In this way, the wealth created by new technology could be spread to the mass of the people (although few tech chiefs propose that they or their corporations should pay higher taxes: the money, as they tend to see it, should come from existing government budgets).

What would such a paradise look like? According to Kurt Vonnegut’s first novel, Player Piano, it would look a lot like a hell.

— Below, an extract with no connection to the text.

"Al", "N", "Al", "N", "Al", "N", "N", "Al", "Al", "N", "N", "Al", "Al", "N", "N", "Al", "N", "N", "N", "Al", "Al", "Al", "Al", "N", "Al", "N", "Al", "N", "Al", "N", "Al", "N", "Al", "N", "Al", "N", "Al", "N", "Al", "N", "Al", "N", "Al", "N", "Al", "N", "Al", "N", "Al", "N", "Al", "N", "Al", "N", "Al", "N", "Al", "N", "Al", "N", "Al", "N", "Al", "N", "Al", "N", "Al", "N", "Al", "N", "Al", "N", "Al", "N", "Al", "N", "Al", "N", "Al", "N", "Al", "N", "Al", "Al", "N", "Al", "N", "N", "N", "Al", "Al", "N", "Al", "N", "N", "N", "Al", "Al", "N", "Al", "N", "N", "Al", "Al", "Al", "N", "Zn", "Zn", "Zn", "Zn", "Ni", "Ni", "Ni", "Ni", "Ni", "Zn", "Zn", "Ni", "Ni", "Zn", "Zn", "Ni", "Zn", "Ni", "Zn", "Ni", "Zn", "Ni", "Zn", "Ni", "Zn", "Ni", "Zn", "Ni", "Zn", "Ni", "Zn", "Ni", "Zn", "Ni", "Zn", "Ni", "Zn", "Ni", "Zn"], "cartesian_positions_angstrom": [[-5.188, 0.818, -15.463], [-7.436, 4.569, -15.551], [-0.48, 1.106, -15.433], [-2.847, 4.599, -15.363], [-2.792, 2.095, -15.31], [-0.519, 3.57, -15.32], [-5.058, 3.268, -15.233], [-7.584, 2.176, -15.181], [-8.478, 0.346, -13.531], [-6.146, -0.316, -13.546], [-1.576, 0.482, -13.428], [-3.96, 0.802, -13.43], [-3.611, 3.298, -13.158], [-8.887, 2.736, -13.081], [-6.174, 2.134, -13.083], [-9.279, 4.959, -11.198], [-9.296, 3.09, -11.176], [-6.218, 4.949, -11.175], [-3.13, 3.126, -11.195], [-3.135, 4.996, -11.151], [-6.217, 3.066, -11.211], [-1.559, 2.513, -10.375], [-1.542, 0.615, -10.356], [-7.756, 0.603, -10.294], [-4.666, 2.503, -10.32], [-7.756, 2.49, -10.301], [-4.678, 0.615, -10.288], [-1.555, 3.086, -8.556], [-1.55, 4.983, -8.523], [-7.764, 4.978, -8.49], [-4.663, 3.088, -8.52], [-7.761, 3.085, -8.513], [-4.665, 4.98, -8.487], [-3.1, 0.602, -7.631], [-0.006, 0.601, -7.628], [-6.214, 0.601, -7.61], [-3.102, 2.503, -7.631], [-0.007, 2.502, -7.63], [-6.211, 2.499, -7.612], [-6.212, 0.012, -5.816], [-6.211, 3.089, -5.825], [-3.103, 0.015, -5.827], [-3.105, 3.088, -5.837], [-0.002, 0.013, -5.825], [-0.002, 3.087, -5.836], [-7.765, 2.501, -4.931], [-7.765, 0.602, -4.931], [-4.659, 2.501, -4.931], [-4.659, 0.602, -4.931], [-1.553, 2.501, -4.931], [-1.553, 0.602, -4.931], [-4.659, 0.014, -3.138], [-4.659, 3.089, -3.138], [-1.553, 0.014, -3.138], [-1.553, 3.089, -3.138], [-7.765, 0.014, -3.138], [-7.765, 3.089, -3.138], [-6.212, 2.501, -2.242], [-6.212, 0.602, -2.242], [-3.106, 2.501, -2.242], [-3.106, 0.602, -2.242], [0.0, 2.501, -2.242], [0.0, 0.602, -2.242], [-3.106, 0.014, -0.448], [-3.106, 3.089, -0.448], [0.0, 0.014, -0.448], [0.0, 3.089, -0.448], [-6.212, 0.014, -0.448], [-6.212, 3.089, -0.448], [-4.659, 2.501, 0.448], [-4.659, 0.602, 0.448], [-1.553, 2.501, 0.448], [-1.553, 0.602, 0.448], [-7.765, 2.501, 0.448], [-7.765, 0.602, 0.448], [-1.553, 0.014, 2.242], [-1.553, 3.089, 2.242], [-7.765, 0.014, 2.242], [-7.765, 3.089, 2.242], [-4.659, 0.014, 2.242], [-4.659, 3.089, 2.242], [-3.106, 2.501, 3.138], [-3.106, 0.602, 3.138], [0.0, 2.501, 3.138], [0.0, 0.602, 3.138], [-6.212, 2.501, 3.138], [-6.212, 0.602,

Published 65 years ago, in 1952, Player Piano has always been overshadowed by later works like Cat’s Cradle, or his masterpiece, Slaughterhouse-Five. Yet while it has flaws as a piece of literature, Player Piano now deserves to be ranked alongside Brave New World and 1984 in a holy trinity of prophetic English-language fiction.

Degenerate autocracy

The degenerate autocracy of Aldous Huxley’s Brave New World runs on soft power – sex and drugs and suggestion. George Orwell foresaw an inhuman future controlled by the stark yet artful lies of a brutal surveillance state. But Vonnegut, who had worked at General Electric just after the second World War, saw a future where engineers and managers would sincerely do their best to improve the world by building ever more efficient machines to do all the work for us. The result: a new form of dystopia.

In Player Piano’s future America, the old professions and trades have been automated, one by one, until only the oligarchs, engineers and senior managers still have real jobs – and even they are beginning to automate themselves out of existence. Everyone else of working age has been drafted to the army (but without loaded guns, for fear that they’ll mutiny) or assigned to a catch-all, make-work programme called the Reconstruction and Reclamation Corps – “Reeks and Wrecks”.

Doctors and lawyers, but not dentists or barbers, are already obsolete. Theoretical science faculties in the surviving universities, being of little practical use, have been amalgamated with the remnants of the schools of liberal arts, their old facilities taken over for yet more schools of engineering. A few writers are still tolerated, but they have to conform to one of 12 practical, sure-sale genres, such as dog story of the month, or else go into public relations.

Mundane struggles

Those citizens who co-operate with their own redundancy are paid a generous $30 a week, plus all the healthcare, welfare and free and convenient housing they need. If their kids are smart enough, and pass the right aptitude tests, they might be assigned to a higher professional grade, one that has not yet been automated. If they fail, there is the army, or the Reeks and Wrecks.

This, it must be remembered, is a relatively benign scenario. Vonnegut’s engineers really think they mean well. And yet the great majority of his characters are bitterly unhappy, desperate for the mundane struggles which once gave meaning to their lives.

Finally, Vonnegut’s non-tech proles rise up against the machines that have perversely enslaved them, smashing all that they can find. For Vonnegut, ever the pessimist, this is not a happy ending; the revolution runs out of steam, collapses internally, and the remaining rebels go happily to work in the wreckage of their struggle, eagerly repairing the machines that they destroyed themselves.

Vonnegut’s vision of the future which we now see before us is all the more remarkable when you consider that it predates the digital boom by several decades. In his book, automation is based on glass-tube technology, solid-state circuits, automated lathes and punch-hole programming – the symbolic player piano of the book’s title.

Vonnegut foresaw the great wealth that could be created by machine efficiency, and the inadvertent crisis of meaning that this wealth might cause. But one thing that he never thought of – or perhaps discarded as too far-fetched or inhuman – was a self-driving car.